> **PROVIDED TEXT**:
»»
Kids, don't try this at home.

Kids, don’t try this at home.

Let me preface this by saying I am a big Sandy Alderson fan.  I bought this book around the start of the season and planned to give it a mostly sarcastic review, but then the Mets got off to an extremely hot start and I thought “Maybe they are revived?” so that kind of took the air out of my plan.  Now that we are at Memorial Day, the Mets season has taken a hilarious turn for the worse. So I thought; why not lighten the mood by finally doing this book review.

God bless Steve Kettmann, I appreciate his enthusiasm on the subject of baseball and Sandy Alderson but my word did this book hurt my soul.  Let’s start with the basics, first of all…this book is a year or two, or even three early. Even if the Mets right the ship and end up having a winning season, one winning season does not constitute a “revival” per se. Because you know, what if they went right back to sucking next year? Now I love reading about baseball and hearing about how a team gets built and all that jazz.  There is plenty of that kind of stuff in there. Probably the most interesting stuff is hearing about all the deals that didn’t happen.  Sandy had dinner with Robinson Cano and Jay-Z, he really wanted to sign him. But then he didn’t.  Sandy barely wanted to sign Stephen Drew but Scott Boras kept pestering him, the Wilpons, and anyone else who would listen about him.  We know how that saga ended.  But while lots of attention is given to those non-moves the moves that actually happened are barely spoken of.  While we’re reading about Sandy’s interest in Cano, the author goes “Oh, and by the way the Mets signed Chris Young for no apparent reason at all.”  Then the Cano thing ends and we get “So Sandy decided to sign Bartolo Colon, wow!”  I’m paraphrasing obviously.  We do get a lot of info about the Zack Wheeler/Carlos Beltran trade, and then we keep talking about Zack Wheeler to the point where it almost gets to be too much.  And then LOL Wheeler ends up missing the entire 2015 season.  That part will be in the sequel. We also get some insight into the Jose Reyes nonsense and the David Wright extension talks (Another big LOL considering the current circumstances).  We also find out way too much about Josh Satin (Who is not even on the team anymore) and we find out that Sandy hated Gonzalez Germen, and was disappointed in Chris Young (Yeah, who wasn’t).

I'm a cowboy, baby.

I’m a cowboy, baby.
««
Using the review of the book about Sandy Alderson and the Mets, answer these questions.
(a) Around what point did the reviewer buy the book?
(b) Who kept pestering Sandy about Stephen Drew?
(c) Which player does the reviewer say ends up missing the entire 2015 season?

> **PROVIDED DATA**:
»»
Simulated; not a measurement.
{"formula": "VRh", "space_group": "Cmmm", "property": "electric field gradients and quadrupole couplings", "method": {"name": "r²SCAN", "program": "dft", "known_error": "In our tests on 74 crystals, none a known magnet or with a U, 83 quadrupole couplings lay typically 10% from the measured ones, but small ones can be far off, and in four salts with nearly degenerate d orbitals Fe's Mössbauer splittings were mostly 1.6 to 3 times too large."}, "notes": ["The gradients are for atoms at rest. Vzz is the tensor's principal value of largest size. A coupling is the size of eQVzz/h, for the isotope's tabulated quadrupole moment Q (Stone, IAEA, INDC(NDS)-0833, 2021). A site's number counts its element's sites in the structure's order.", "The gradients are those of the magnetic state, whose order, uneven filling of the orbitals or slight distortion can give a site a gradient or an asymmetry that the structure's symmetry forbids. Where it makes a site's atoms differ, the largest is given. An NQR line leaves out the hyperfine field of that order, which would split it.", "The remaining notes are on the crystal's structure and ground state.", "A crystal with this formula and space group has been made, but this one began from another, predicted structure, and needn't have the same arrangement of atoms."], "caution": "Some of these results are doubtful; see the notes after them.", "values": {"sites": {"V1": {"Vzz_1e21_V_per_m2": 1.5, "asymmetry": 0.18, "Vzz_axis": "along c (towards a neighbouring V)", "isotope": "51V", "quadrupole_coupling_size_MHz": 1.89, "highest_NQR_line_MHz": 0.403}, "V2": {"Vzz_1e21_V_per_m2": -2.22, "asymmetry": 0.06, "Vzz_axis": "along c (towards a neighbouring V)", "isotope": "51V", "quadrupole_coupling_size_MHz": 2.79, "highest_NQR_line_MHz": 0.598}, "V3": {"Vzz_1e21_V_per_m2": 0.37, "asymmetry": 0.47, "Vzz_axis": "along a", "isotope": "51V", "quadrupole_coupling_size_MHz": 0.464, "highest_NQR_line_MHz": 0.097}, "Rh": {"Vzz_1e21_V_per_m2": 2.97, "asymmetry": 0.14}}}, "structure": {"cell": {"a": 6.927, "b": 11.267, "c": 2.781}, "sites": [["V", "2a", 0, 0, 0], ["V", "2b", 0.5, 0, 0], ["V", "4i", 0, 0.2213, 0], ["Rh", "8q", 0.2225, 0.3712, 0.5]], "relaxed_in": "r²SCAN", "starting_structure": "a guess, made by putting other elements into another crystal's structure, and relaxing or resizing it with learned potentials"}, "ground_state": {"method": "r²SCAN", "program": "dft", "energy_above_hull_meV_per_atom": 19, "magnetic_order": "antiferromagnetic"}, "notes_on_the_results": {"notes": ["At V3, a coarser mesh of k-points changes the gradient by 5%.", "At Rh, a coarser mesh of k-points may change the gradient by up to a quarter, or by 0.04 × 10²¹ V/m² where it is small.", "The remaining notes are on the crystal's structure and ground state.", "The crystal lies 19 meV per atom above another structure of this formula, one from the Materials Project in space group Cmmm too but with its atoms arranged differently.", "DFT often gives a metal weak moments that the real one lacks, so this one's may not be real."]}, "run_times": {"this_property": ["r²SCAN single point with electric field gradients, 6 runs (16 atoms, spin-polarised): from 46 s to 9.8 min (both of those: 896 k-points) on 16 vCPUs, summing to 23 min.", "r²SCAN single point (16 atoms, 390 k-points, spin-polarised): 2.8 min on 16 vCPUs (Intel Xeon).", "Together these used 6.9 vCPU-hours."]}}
««
> **ANSWER TO THE EXERCISE**:
(a) Around the start of the season
(b) Scott Boras
(c) Zack Wheeler